Despite the circumstances of the baby's death, an inquest was never held.
One of the witnesses, Chris Dean, was not interviewed by police until 1991, and another, Ronald Stratford, was not interviewed until four or five years ago.
Tania Dryden, who was 14 at the time, cannot recall what she told police but says it was probably very little.
The youngest of the witnesses, a 12-year-old at the time, says she was in such shock she cannot remember whether police ever interviewed her. Only months after the baby's death, she was repeatedly raped by Bailey.
She fought for 14 years to get police to prosecute him, but it wasn't until the Solicitor General intervened that Bailey was charged with two rapes, which he admitted.
He was sentenced in July this year to three years in jail on each charge, to be served concurrently.
The Sensible Sentencing Trust plans to appeal, seeking longer sentences to be served cumulatively.
Mr Conradson said yesterday he was waiting to hear the results of a police investigation into Linda's death before deciding whether to take the matter further.
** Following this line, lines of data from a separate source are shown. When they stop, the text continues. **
Simulation summary

formula; symmetry; method; result; experimental value
Zn₆SeTe₅; P3m1; PBEsol; "theoretical largest gap near EF 0.680 eV; theoretical energy separation between the highest filled and lowest empty states 0.680 eV"; -
ordered GaTe₀.₅Se₀.₅; P6₃mc; HSE06@PBE; theoretical energy gap 1.06 eV; GaTe0.5Se0.5 (alloy, monoclinic, C2/m): band gap 1.8 eV (nanostructure, photoluminescence)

Simulation summary

With r²SCAN+rVV10, we obtain for W4Sn2TeS7Se4 in P1 (middle pair) a lattice constant a of 9.227 Å, a lattice constant b of 9.466 Å, a lattice constant c of 9.454 Å and a shortest distance between the two Te atoms of 3.818 Å.
Calculations on Ti4Nb3C3N4 in I4mm with r2SCAN yield a lattice constant a of 3.086 Å and a lattice constant c of 30.41 Å.
Calculations on the La_Hf defect (site 1 of 2) in Hf2ZrTaS8 in P2/m (1/4 substitution) with r²SCAN+D3(BJ) yield a lattice constant a of 6.357 Å, a lattice constant b of 3.654 Å, a lattice constant c of 11.47 Å, a mean distance from the doped site to its 6 nearest neighbours of 2.753 Å and a change in volume per atom of 2.784 %.
Calculations on the Pt_Rh defect in Li3RhH4 in Cmcm (1/8 substitution) with r2SCAN (remark: doubtful: two programs disagree under PBEsol) yield a lattice constant a of 3.807 Å.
First-principles data

Calculations on the calcium hafnium sulfide CaHf7S12 [No. 12] with r²SCAN yield a shear modulus G of 43 GPa and a Young's modulus of 105 GPa. With r²SCAN, we obtain for the titanium gold carbide Ti3Au2C2 [No. 166] a shear modulus G of 78 GPa and a Young's modulus of 203 GPa. With r²SCAN, we obtain for Fe2Au3B [P21/m] a shear modulus G of 33 GPa and a Young's modulus of 93 GPa. With r2SCAN+rVV10, we obtain for Sc3Cs2O2N2 [No. 164] a shear modulus G of 11 GPa and a Young's modulus of 27 GPa.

It all depended on whether police planned to prosecute Bailey over any alleged involvement in the death.
The results of the investigation have been forwarded to a senior southern police chief who has yet to decide what, if any action, to take.
"I can't decide anything in advance but I do, under the new legislation, need to take into account the rumours and suspicion surrounding this case," Mr Conradson said.